Climate records of the last glacial cycle provide a good picture of how climate changed at high and middle latitudes, but fewer records of the tropics are available. Carolin et al. (p. 1564, published online 6 June) present data from a suite of precisely dated stalagmites from Borneo that reveal how the western tropical Pacific region behaved between 100,000 and 15,000 years ago, a period during which many abrupt climate changes occurred in other parts of the world. While the hydroclimate of Borneo changed in response to precessional forcing, it responded only weakly to the forces that produced glacial-interglacial changes in global climate.

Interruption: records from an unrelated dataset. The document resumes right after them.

| 0 | 0.0018 | 0.0011 | 0.0010 |
| 100 | 0.0028 | 0.0016 | 0.0020 |
| 200 | 0.0048 | 0.0027 | 0.0036 |
| 300 | 0.0070 | 0.0039 | 0.0054 |
| 400 | 0.0093 | 0.0051 | 0.0071 |
| 600 | 0.0138 | 0.0076 | 0.0106 |
| 900 | 0.0206 | 0.0113 | 0.0159 |

The harmonic mean square displacement along one direction in F1, averaged over directions and over each element's atoms. What remains at 0 K is zero-point motion.

#### The strongest X-ray line, worked through

For 3 3 1, d = 2.3355 Å, so 2θ = 38.52° and sin θ/λ = 0.2141 per Å. Each element's sum is over its atoms in the calculated cell of 26, and holds their phases and thermal factors.

| Element | f (electrons) | Sum, real part | Imaginary part |
| --- | --- | --- | --- |
| Ga | 24.42 | −1.324 | 0.000 |
| Mo | 32.44 | −4.997 | 0.000 |
| Hf | 59.88 | −6.937 | 0.000 |

Adding f times each sum gives |F| = 609.8 electrons. The line's strength is |F|² times the number of equivalent reflections, 8, times the Lorentz and polarisation factor (1 + cos²2θ)/(sin²θ·cos θ) = 15.7. Neutrons have the same form without the factor 1 + cos²2θ.

#### Lines

From 2θ = 3.1° to 70°, 93 distinct reflections reach 1% of the strongest for X-rays or for neutrons. Reflections that overlap are listed apart.

| h k l | d (Å) | 2θ (°) | Equivalents | X-ray F (electrons) | X-ray strength (strongest = 100) | Neutron F (fm) | Neutron strength (strongest = 100) |
| --- | --- | --- | --- | --- | --- | --- | --- |
| 0 2 0 | 7.3557 | 12.02 | 2 | 58.1 | 2.6 | 13.0 | 4.2 |
| 1 1 0 | 7.3031 | 12.11 | 4 | 45.8 | 3.2 | 9.3 | 4.3 |
| 1 1 1 | 5.4771 | 16.17 | 8 | 13.2 | 0.3 | 5.0 | 1.4 |
| 1 3 0 | 4.2366 | 20.95 | 4 | 48.8 | 1.2 | 7.0 | 0.8 |
| 2 0 0 | 4.2064 | 21.10 | 2 | 141.7 | 4.9 | 4.3 | 0.2 |
| 0 0 2 | 4.1401 | 21.45 | 2 | 84.6 | 1.7 | 7.6 | 0.5 |
| 1 3 1 | 3.7716 | 23.57 | 8 | 71.2 | 3.9 | 2.6 | 0.2 |
| 0 4 0 | 3.6778 | 24.18 | 2 | 79.9 | 1.2 | 2.6 | 0.0 |
| 2 2 0 | 3.6515 | 24.36 | 4 | 108.4 | 4.2 | 4.4 | 0.2 |
| 0 2 2 | 3.6079 | 24.66 | 4 | 103.4 | 3.8 | 1.7 | 0.0 |
| 0 4 1 | 3.3612 | 26.50 | 4 | 205.1 | 12.7 | 10.0 | 1.1 |
| 2 2 1 | 3.3411 | 26.66 | 8 | 45.9 | 1.3 | 1.2 | 0.0 |
| 2 0 2 | 2.9507 | 30.27 | 4 | 92.2 | 1.9 | 8.7 | 0.6 |
| 1 5 0 | 2.7773 | 32.20 | 4 | 328.4 | 21.4 | 37.9 | 10.7 |
| 2 4 0 | 2.7688 | 32.31 | 4 | 275.6 | 15.0 | 37.6 | 10.4 |
| 3 1 0 | 2.7547 | 32.48 | 4 | 422.8 | 34.9 | 44.0 | 14.2 |
| 0 4 2 | 2.7496 | 32.54 | 4 | 347.7 | 23.5 | 40.2 | 11.8 |
| 2 2 2 | 2.7385 | 32.67 | 8 | 266.8 | 27.4 | 31.7 | 14.6 |
| 3 1 1 | 2.6138 | 34.28 | 8 | 127.0 | 5.6 | 7.5 | 0.7 |
| 0 2 3 | 2.5841 | 34.69 | 4 | 417.6 | 29.5 | 57.6 | 21.5 |
| 1 1 3 | 2.5818 | 34.72 | 8 | 462.3 | 72.2 | 61.8 | 49.4 |
| 0 6 0 | 2.4519 | 36.62 | 2 | 438.0 | 14.4 | 56.6 | 9.4 |
| 3 3 0 | 2.4344 | 36.89 | 4 | 529.6 | 41.5 | 76.3 | 33.7 |
| 0 6 1 | 2.3510 | 38.25 | 4 | 629.1 | 54.0 | 102.3 | 56.8 |
| 3 3 1 | 2.3355 | 38.52 | 8 | 609.8 | 100.0 | 96.6 | 100.0 |
| 1 5 2 | 2.3064 | 39.02 | 8 | 512.9 | 68.7 | 79.0 | 65.3 |
| 2 4 2 | 2.3015 | 39.11 | 8 | 466.7 | 56.6 | 66.9 | 46.6 |
| 3 1 2 | 2.2934 | 39.25 | 8 | 433.9 | 48.5 | 74.5 | 57.5 |
| 0 4 3 | 2.2076 | 40.84 | 4 | 434.2 | 22.2 | 71.6 | 24.7 |
| 2 2 3 | 2.2018 | 40.96 | 8 | 543.2 | 69.2 | 75.6 | 54.8 |
| 2 6 0 | 2.1183 | 42.65 | 4 | 443.8 | 21.1 | 64.4 | 18.5 |
| 0 6 2 | 2.1097 | 42.83 | 4 | 51.2 | 0.3 | 17.9 | 1.4 |
| 4 0 0 | 2.1032 | 42.97 | 2 | 276.0 | 4.0 | 51.1 | 5.8 |
| 3 3 2 | 2.0985 | 43.07 | 8 | 78.7 | 1.3 | 29.5 | 7.6 |
| 0 0 4 | 2.0700 | 43.69 | 2 | 497.7 | 12.6 | 94.4 | 19.1 |
| 0 2 4 | 1.9926 | 45.48 | 4 | 5.9 | 0.0 | 21.8 | 1.9 |
| 1 1 4 | 1.9916 | 45.51 | 8 | 93.8 | 1.6 | 18.3 | 2.7 |
| 1 7 1 | 1.9798 | 45.79 | 8 | 75.2 | 1.0 | 10.5 | 0.9 |
| 3 5 1 | 1.9716 | 46.00 | 8 | 17.7 | 0.1 | 13.5 | 1.4 |
| 3 1 3 | 1.9498 | 46.54 | 8 | 154.9 | 4.2 | 12.3 | 1.2 |
| 2 6 2 | 1.8858 | 48.22 | 8 | 197.4 | 6.3 | 31.3 | 7.1 |
| 4 0 2 | 1.8751 | 48.51 | 4 | 220.5 | 3.9 | 25.7 | 2.4 |
| 1 3 4 | 1.8599 | 48.93 | 8 | 86.2 | 1.2 | 11.0 | 0.8 |
| 1 7 2 | 1.8292 | 49.81 | 8 | 113.5 | 1.9 | 9.6 | 0.6 |
| 3 3 3 | 1.8257 | 49.91 | 8 | 109.3 | 1.8 | 3.4 | 0.1 |
| 3 5 2 | 1.8227 | 50.00 | 8 | 184.0 | 5.1 | 13.9 | 1.3 |
| 4 2 2 | 1.8170 | 50.17 | 8 | 145.9 | 3.2 | 20.1 | 2.7 |
| 0 4 4 | 1.8039 | 50.56 | 4 | 213.7 | 3.3 | 36.6 | 4.5 |
| 2 2 4 | 1.8008 | 50.65 | 8 | 181.2 | 4.8 | 33.6 | 7.5 |
| 2 8 0 | 1.6849 | 54.41 | 4 | 163.2 | 1.6 | 11.7 | 0.4 |
| 3 7 0 | 1.6818 | 54.52 | 4 | 306.9 | 5.8 | 28.7 | 2.4 |
| 0 8 2 | 1.6806 | 54.56 | 4 | 92.1 | 0.5 | 26.6 | 2.1 |
| 5 1 0 | 1.6717 | 54.88 | 4 | 144.3 | 1.3 | 12.8 | 0.5 |
| 4 4 2 | 1.6705 | 54.92 | 8 | 194.7 | 4.6 | 34.2 | 6.8 |
| 1 5 4 | 1.6597 | 55.31 | 8 | 101.4 | 1.2 | 17.2 | 1.7 |
| 1 7 3 | 1.6400 | 56.03 | 8 | 117.9 | 1.6 | 17.5 | 1.7 |
| 3 5 3 | 1.6353 | 56.20 | 8 | 19.9 | 0.0 | 18.8 | 2.0 |
| 4 2 3 | 1.6312 | 56.36 | 8 | 194.9 | 4.3 | 31.6 | 5.6 |
| 0 2 5 | 1.6156 | 56.95 | 4 | 154.4 | 1.3 | 17.1 | 0.8 |
| 1 1 5 | 1.6150 | 56.97 | 8 | 140.4 | 2.2 | 16.5 | 1.5 |
| 4 6 0 | 1.5964 | 57.70 | 4 | 138.7 | 1.0 | 25.2 | 1.7 |
| 3 3 4 | 1.5770 | 58.48 | 8 | 147.9 | 2.3 | 30.4 | 4.9 |
| 1 9 1 | 1.5753 | 58.55 | 8 | 134.4 | 1.9 | 25.6 | 3.5 |
| 4 6 1 | 1.5675 | 58.87 | 8 | 70.8 | 0.5 | 19.6 | 2.0 |
| 5 3 1 | 1.5629 | 59.06 | 8 | 194.3 | 3.9 | 24.2 | 3.1 |
| 2 8 2 | 1.5606 | 59.15 | 8 | 192.0 | 3.8 | 29.1 | 4.4 |
| 5 1 2 | 1.5501 | 59.60 | 8 | 161.3 | 2.6 | 21.0 | 2.3 |
| 0 8 3 | 1.5304 | 60.44 | 4 | 302.8 | 4.5 | 29.5 | 2.2 |
| 4 4 3 | 1.5228 | 60.78 | 8 | 199.8 | 3.8 | 30.9 | 4.8 |
| 0 4 5 | 1.5100 | 61.34 | 4 | 376.9 | 6.7 | 40.6 | 4.1 |
| 2 2 5 | 1.5082 | 61.43 | 8 | 241.3 | 5.5 | 30.7 | 4.6 |
| 4 6 2 | 1.4895 | 62.28 | 8 | 62.0 | 0.3 | 14.6 | 1.0 |
| 2 6 4 | 1.4805 | 62.70 | 8 | 111.1 | 1.1 | 22.6 | 2.4 |
| 0 10 0 | 1.4711 | 63.15 | 2 | 573.5 | 7.3 | 78.3 | 7.2 |
| 5 5 0 | 1.4606 | 63.66 | 4 | 439.2 | 8.4 | 62.9 | 9.2 |
| 1 7 4 | 1.4526 | 64.05 | 8 | 130.5 | 1.5 | 23.9 | 2.6 |
| 3 5 4 | 1.4494 | 64.21 | 8 | 136.8 | 1.6 | 19.5 | 1.7 |
| 0 10 1 | 1.4485 | 64.26 | 4 | 146.6 | 0.9 | 21.2 | 1.0 |
| 4 2 4 | 1.4465 | 64.35 | 8 | 135.5 | 1.6 | 30.6 | 4.3 |
| 2 8 3 | 1.4381 | 64.77 | 8 | 495.7 | 20.5 | 82.7 | 31.1 |
| 3 7 3 | 1.4362 | 64.87 | 8 | 548.5 | 25.1 | 93.1 | 39.3 |
| 5 1 3 | 1.4299 | 65.19 | 8 | 520.5 | 22.3 | 81.9 | 30.2 |
| 3 9 0 | 1.4122 | 66.11 | 4 | 789.8 | 24.9 | 146.0 | 47.0 |
| 6 0 0 | 1.4021 | 66.65 | 2 | 882.8 | 15.3 | 163.7 | 29.2 |
| 1 9 3 | 1.3872 | 67.46 | 8 | 207.2 | 3.3 | 25.8 | 2.9 |
| 0 10 2 | 1.3862 | 67.52 | 4 | 505.2 | 9.8 | 95.5 | 19.6 |
| 4 6 3 | 1.3819 | 67.76 | 8 | 179.4 | 2.4 | 18.3 | 1.4 |
| 0 0 6 | 1.3800 | 67.86 | 2 | 737.0 | 10.3 | 131.7 | 18.4 |
| 5 3 3 | 1.3787 | 67.93 | 8 | 95.3 | 0.7 | 18.7 | 1.5 |
| 5 5 2 | 1.3774 | 68.01 | 8 | 588.0 | 26.0 | 104.0 | 45.9 |
| 0 6 5 | 1.3723 | 68.29 | 4 | 714.4 | 19.1 | 132.2 | 36.8 |
| 3 3 5 | 1.3692 | 68.47 | 8 | 713.4 | 37.8 | 128.8 | 69.7 |
| 4 8 1 | 1.3654 | 68.69 | 8 | 62.8 | 0.3 | 18.6 | 1.4 |

### Limits

Texture, absorption, anomalous scattering and diffuse scattering are left out. Each ordering is periodic, so lines that come only from its order would be weaker, broader or absent in a disordered sample.

## Local structure and the atoms' vibrations of polymorph F1

The phonons here are calculated in the learned interatomic potential that was used for the structure search.

Total scattering and X-ray absorption fine structure see distances between atoms, blurred by vibration. Neighbours tend to move together, so the blur is less than their separate motions would give. For two atoms joined by the unit vector d, the mean square relative displacement is σ² = d·U₁·d + d·U₂·d − 2⟨(d·u₁)(d·u₂)⟩, where U is an atom's own mean square displacement and the last term is summed over all the phonons with their phases.

Polymorph F1's values are those of ordering F1-1 (Cmcm, 26 atoms) alone. It stands for 100% of the weight at 300 K, which is its own and that of any other orderings that weren't calculated and are assigned to it. It is periodic, so disorder among the sites isn't included.

### Polymorph F1

The phonons are the learned potential's, from a supercell of 2210 atoms and a mesh of 8×10×8 wave vectors. Distances are those of its static structure, with no thermal expansion.

#### Near contacts

Each row is a set of contacts that symmetry makes equal, in the first shell of its two elements. Two elements are listed if their shortest distance is within 1.25 times the larger of their nearest-neighbour distances. A shell ends at the widest gap in their distances that begins within 1.35 times the shortest. σ² is in Å². The last column is the share of the two atoms' separate motion at 300 K that their moving together removes.

| Pair | Length (Å) | In the primitive cell | σ² at 20 K | σ² at 100 K | σ² at 200 K | σ² at 300 K | σ² at 450 K | σ² at 600 K | Correlation |
| --- | --- | --- | --- | --- | --- | --- | --- | --- | --- |
| Ga–Mo | 2.758 | 4 | 0.0021 | 0.0025 | 0.0037 | 0.0052 | 0.0075 | 0.0099 | 41% |
| Hf–Ga | 3.053 | 8 | 0.0025 | 0.0036 | 0.0061 | 0.0088 | 0.0130 | 0.0173 | 29% |
| Hf–Ga | 3.091 | 4 | 0.0025 | 0.0036 | 0.0062 | 0.0089 | 0.0132 | 0.0174 | 29% |
| Hf–Ga | 3.154 | 8 | 0.0027 | 0.0041 | 0.0072 | 0.0104 | 0.0154 | 0.0205 | 22% |
| Mo–Mo | 2.651 | 4 | 0.0017 | 0.0020 | 0.0029 | 0.0040 | 0.0057 | 0.0075 | 49% |
| Mo–Mo | 2.655 | 8 | 0.0017 | 0.0019 | 0.0028 | 0.0039 | 0.0056 | 0.0073 | 49% |
| Mo–Mo | 2.858 | 4 | 0.0017 | 0.0020 | 0.0029 | 0.0040 | 0.0058 | 0.0076 | 48% |
| Mo–Mo | 2.925 | 2 | 0.0017 | 0.0019 | 0.0028 | 0.0039 | 0.0056 | 0.0073 | 46% |
| Hf–Mo | 2.816 | 4 | 0.0016 | 0.0020 | 0.0032 | 0.0046 | 0.0067 | 0.0089 | 41% |
| Hf–Mo | 2.844 | 4 | 0.0016 | 0.0021 | 0.0033 | 0.0047 | 0.0068 | 0.0090 | 40% |
| Hf–Mo | 2.916 | 8 | 0.0017 | 0.0024 | 0.0039 | 0.0057 | 0.0083 | 0.0110 | 41% |
| Hf–Mo | 2.920 | 4 | 0.0018 | 0.0024 | 0.0039 | 0.0056 | 0.0082 | 0.0109 | 41% |
| Hf–Mo | 3.012 | 8 | 0.0018 | 0.0025 | 0.0041 | 0.0058 | 0.0086 | 0.0113 | 38% |
| Hf–Mo | 3.033 | 4 | 0.0016 | 0.0022 | 0.0035 | 0.0050 | 0.0073 | 0.0097 | 45% |
| Hf–Mo | 3.048 | 8 | 0.0018 | 0.0024 | 0.0039 | 0.0057 | 0.0083 | 0.0110 | 37% |
| Hf–Mo | 3.065 | 8 | 0.0018 | 0.0025 | 0.0042 | 0.0060 | 0.0089 | 0.0117 | 37% |
| Hf–Mo | 3.073 | 8 | 0.0017 | 0.0022 | 0.0036 | 0.0052 | 0.0076 | 0.0101 | 40% |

Atmospheric deep convection in the west Pacific plays a key role in the global heat and moisture budgets, yet its response to orbital and abrupt climate change events is poorly resolved. Here, we present four absolutely dated, overlapping stalagmite oxygen isotopic records from northern Borneo that span most of the last glacial cycle. The records suggest that northern Borneo’s hydroclimate shifted in phase with precessional forcing but was only weakly affected by glacial-interglacial changes in global climate boundary conditions. Regional convection likely decreased during Heinrich events, but other Northern Hemisphere abrupt climate change events are notably absent. The new records suggest that the deep tropical Pacific hydroclimate variability may have played an important role in shaping the global response to the largest abrupt climate change events.